Tesco has reported a 6.2% rise in underlying pre-tax profit to £1.9bn for the 26 weeks to August 27 with strong growth overseas helping it prop up the “subdued” UK market.

In the UK, trading profit was up 4.5%, while growth in Europe was up 11.8% and in Asia up 18.7%. US losses reduced by 23.2% and Tesco said it is on track for a sharp reduction in its full year.

In the UK, like-for-like sales excluding petrol and VAT were down by 0.5%, with a fall of 0.9% in the second quarter. Total sales were up by 3.4% in the first half.

Tesco chief executive Philip Clarke said he was pleased by “excellent growth in Europe and Asia, as well as an encouraging performance in the US” but outlined the “challenges of subdued demand in the UK, particularly in non-food categories”.

In the UK, Tesco said electronics and entertainment were particularly subdued. It said the food performance was “substantially better” and positive in like-for-like terms, but overall like-for-like growth was “slower than planned”.

Tesco, which last week launched its Big Price Drop in the UK, said future cuts will continue to focus on products that families buy most frequently. It said: “These moves represent the most significant changes to our pricing and promotions strategy for many years.”

Tesco said there is more change to come both in food and non-food but it is not assuming customers and therefore volumes to respond immediately, therefore it is planning for UK profit growth to be broadly flat during the second half.

In a video today, Clarke said he is confident that the investments Tesco is making in the UK will “seize the advantage from our competitors”. He said: “We’re very confident that in the medium term and the long term Tesco can continue to grow in the UK. There’s much more to come; much more opportunity than I ever imagined at home. And that will be great for our customers, it will be great for our staff, I think it will be great for the shareholders too.”

In Asia, Tesco reported sales up 11.7%, while in Europe, sales were up 12.4%.

In the US, sales were up 23.1% to £304m and losses reduced to £73m. It said it is on track to break even towards the end of 2012/13. It said the further changes it has made to stores have been well received such as introducing in-store bakeries, loose produce, and additional ranges in grocery. It has also trialled its Friends loyalty card at seven stores and plans a full roll out of the scheme next week.

Group general merchandise has been subdued although Tesco said it achieved some “pleasing” performances in computing, toys, sport and leisure in the UK but categories like electronics and entertainment impacted growth. Overall group sales in these categories rose 2.8% at constant exchange rates to £4.8bn.

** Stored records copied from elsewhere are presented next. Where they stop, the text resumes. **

First-principles data

Formula, Symmetry, Theory, Result
Eu(CO₃)F, #5, r²SCAN, magnetization M 1.00 Bohr magnetons per atom
PdPtAgAu, #160, r²SCAN, 450 nm reflectance 59 %; 550 nm reflectance 66 %; 633 nm reflectance 69 %; 650 nm reflectance 70 %
C₄H₂₀Cl₄CoN₂O₄, #2, r2SCAN+U+rVV10, elastic constant C44 7.1 GPa; elastic constant C55 9.9 GPa; elastic constant C66 5.6 GPa; elastic constant C14 -0.9 GPa; elastic constant C15 8.0 GPa; elastic constant C16 1.1 GPa
ScMg₃Ag₄, #123, r²SCAN, bare plasma frequency ω_pl 5.79 eV; √⟨v_F²⟩ 7.44 ×10⁵ m/s; product of resistivity and mean free path 11.3 ×10⁻¹⁶ Ω m²; lowest plasma frequency ω_p 5.71 eV; largest principal plasma frequency 5.94 eV; resistivity scaling figure of merit ρλ for the best axis 10.3 ×10⁻¹⁶ Ω m²
YPd8Ag2, C2/m, r²SCAN, interband part of Im ε(ω) at a photon energy of 3 eV 12; interband part of Im ε(ω) at a photon energy of 5 eV 5.6
BaP₂TeO₈, #155, r²SCAN, ab-plane hole mass 9.6 m_e; effective mass of holes in the c direction 5.5 m_e
NaPtVO₅, #15, HSE, calculated band gap E_g 0.29 eV
UPuFeRu, #216, r²SCAN, magnetization M 0.66 Bohr magnetons per atom
CsNaGeF6, Pbcm, r2SCAN shifted to the HSE06 gap, "direct absorption edge (α = 1 μm⁻¹) 9.04 eV; calculated absorption threshold measured from the band-gap energy 0.56 eV; direct absorption edge (α = 10 μm⁻¹) 9.52 eV; direct absorption coefficient at 589 nm 0.00 per μm; ideal solar cell efficiency η (thickness L = 0.5 μm, direct absorption) 0.0 %"
MnCr₂NbO₈, #65, r2SCAN+U, CBM effective mass 2.50 m_e
Tl₂ReCl₅F, #107, r2SCAN+rVV10, CBM effective mass 7.10 m_e
Co₃AsO₈, #12, r2SCAN+U, Pugh ratio (K/G) 1.56; longitudinal elastic wave velocity (v_l) 6.81 km s⁻¹; transverse acoustic velocity 4.00 km s⁻¹; Debye velocity 4.44 km s⁻¹; Debye temp. 607 K; amorphous limit of the lattice thermal conductivity 1.7 W/m-K
Sc₆Zn₂CN, #225, r²SCAN, elastic constant C11 168 GPa; elastic constant C12 75.4 GPa; elastic constant C44 79.2 GPa
Ti₂Nb₆Mo, #2, r²SCAN, size of the Mo NMR quadrupolar coupling C_Q 1.69 MHz; highest-frequency Mo NQR line 0.487 MHz
Ag₂Mg₂SeO₆, #12, r²SCAN, electric field gradient V_zz at Ag -17.9 ×10²¹ V/m²; EFG asymmetry parameter η at the Ag site 0.12; electric field gradient V_zz at Mg 1.20 ×10²¹ V/m²; EFG asymmetry parameter η at the Mg site 0.03; size of the Mg NMR quadrupolar coupling C_Q 5.78 MHz; highest-frequency Mg NQR line 1.73 MHz
Ce₃AmO₈, #166, HSE, calculated band gap E_g 1.39 eV
Rb₂CuBr₃Cl, #71, r2SCAN+U+rVV10, average Bader charge of Rb 0.85 e; average Bader charge of Cu 0.85 e; average Bader charge of Br -0.63 e; average Bader charge of Cl -0.67 e
CuAuIn₂S₄, #42, r²SCAN, "copper 3d occupation number per atom 9.7; copper 3d band centre (filled states only, valence band top at zero) -1.39 eV; gold 5d occupation number per atom 9.6; gold 5d band centre (filled states only, valence band top at zero) -3.27 eV; indium 5s occupation number per atom 1.0; indium 5s band centre (filled states only, valence band top at zero) -6.65 eV"
Na₆HgO₄, #186, r²SCAN, average Bader charge of Na 0.84 e; average Bader charge of Hg 0.60 e; average Bader charge of O -1.41 e
RhGeSe₄, #12, r2SCAN+rVV10, bare plasma frequency ω_pl 3.00 eV; √⟨v_F²⟩ 3.99 ×10⁵ m/s; product of resistivity and mean free path 23.9 ×10⁻¹⁶ Ω m²; lowest plasma frequency ω_p 1.87 eV; largest principal plasma frequency 3.59 eV; resistivity scaling figure of merit ρλ for the best axis 16.5 ×10⁻¹⁶ Ω m²
C₁₀H₉N₃O₂S, #2, r2SCAN+rVV10, V/N 9.8 Å3/atom
CaNi₂SiP, #129, r²SCAN, interband part of Im ε(ω) at a photon energy of 0.5 eV 48; interband part of Im ε(ω) at a photon energy of 0.75 eV 32; interband part of Im ε(ω) at a photon energy of 1 eV 24; interband part of Im ε(ω) at a photon energy of 1.25 eV 20; interband part of Im ε(ω) at a photon energy of 1.5 eV 13; interband part of Im ε(ω) at a photon energy of 2 eV 9.6
Li₂Tl₂NpS₄, #12, r²SCAN, nearest-neighbour bond length d(Li–S) 2.41 angstrom; nearest-neighbour bond length d(Np–S) 2.71 angstrom; nearest-neighbour bond length d(Tl–S) 3.27 angstrom
AgBiZrS₄, #74, r²SCAN, "sulfur 3p occupation number per atom 4.7; sulfur 3p band centre (filled states only, valence band top at zero) -2.77 eV"
K₃ErSi₂O₇, #193, r²SCAN, electron effective mass in the ab plane 0.61 m_e; effective mass of electrons along the crystallographic c axis 0.51 m_e
Ca2ZnSi2O7, P-421m, r²SCAN, size of the Zn NMR quadrupolar coupling C_Q 3.94 MHz; highest-frequency Zn NQR line 1.18 MHz; electric field gradient V_zz at Si 3.75 ×10²¹ V/m²; EFG asymmetry parameter η at the Si site 0.88
Na₂YScO₄, #10, r²SCAN, nearest-neighbour bond length d(Sc–O) 2.14 angstrom; nearest-neighbour bond length d(Y–O) 2.25 angstrom; nearest-neighbour bond length d(Na–O) 2.43 angstrom
MgMnPdAu, #216, r²SCAN, nearest-neighbour bond length d(Mg–Au) 2.76 angstrom; nearest-neighbour bond length d(Mg–Pd) 2.76 angstrom; nearest-neighbour bond length d(Mn–Pd) 2.76 angstrom
YPdAgAu, #216, r²SCAN, reflectance trough wavelength 500 nm; reflectivity at the dip 31 %
Ca₆AgIn₂, #164, r²SCAN, formation energy from the elements -0.37 eV per atom
ordered LiIn₀.₅Al₀.₅Te₂, #82, r2SCAN+rVV10, elastic constant C16 -0.5 GPa
C₈H₁₂O₃, #2, HSE, calculated band gap E_g 6.69 eV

In the UK, general merchandise, clothing and electricals were down 0.9%. Like-for-like growth across the whole of general merchandise, clothing and electricals was down 4.8%, compared with a fall of 3.3% in the second half of last year. It said margins have held up “very well”.

General merchandise, clothing and electrical sales in Europe were strong. Clothing sales increased by 11%.

Tesco will launch an upgraded version of Tesco Direct online in the first half of 2012, which will also include its first phase of its ‘Marketplace’ - enabling customers to buy from selected sellers on Tesco.com.

Tesco has also decided to slow the final stage of the Tesco Bank systems migration to ensure it is as smooth as possible for customers as it prepares for growth next year. Mortgages and current accounts will now launch next year.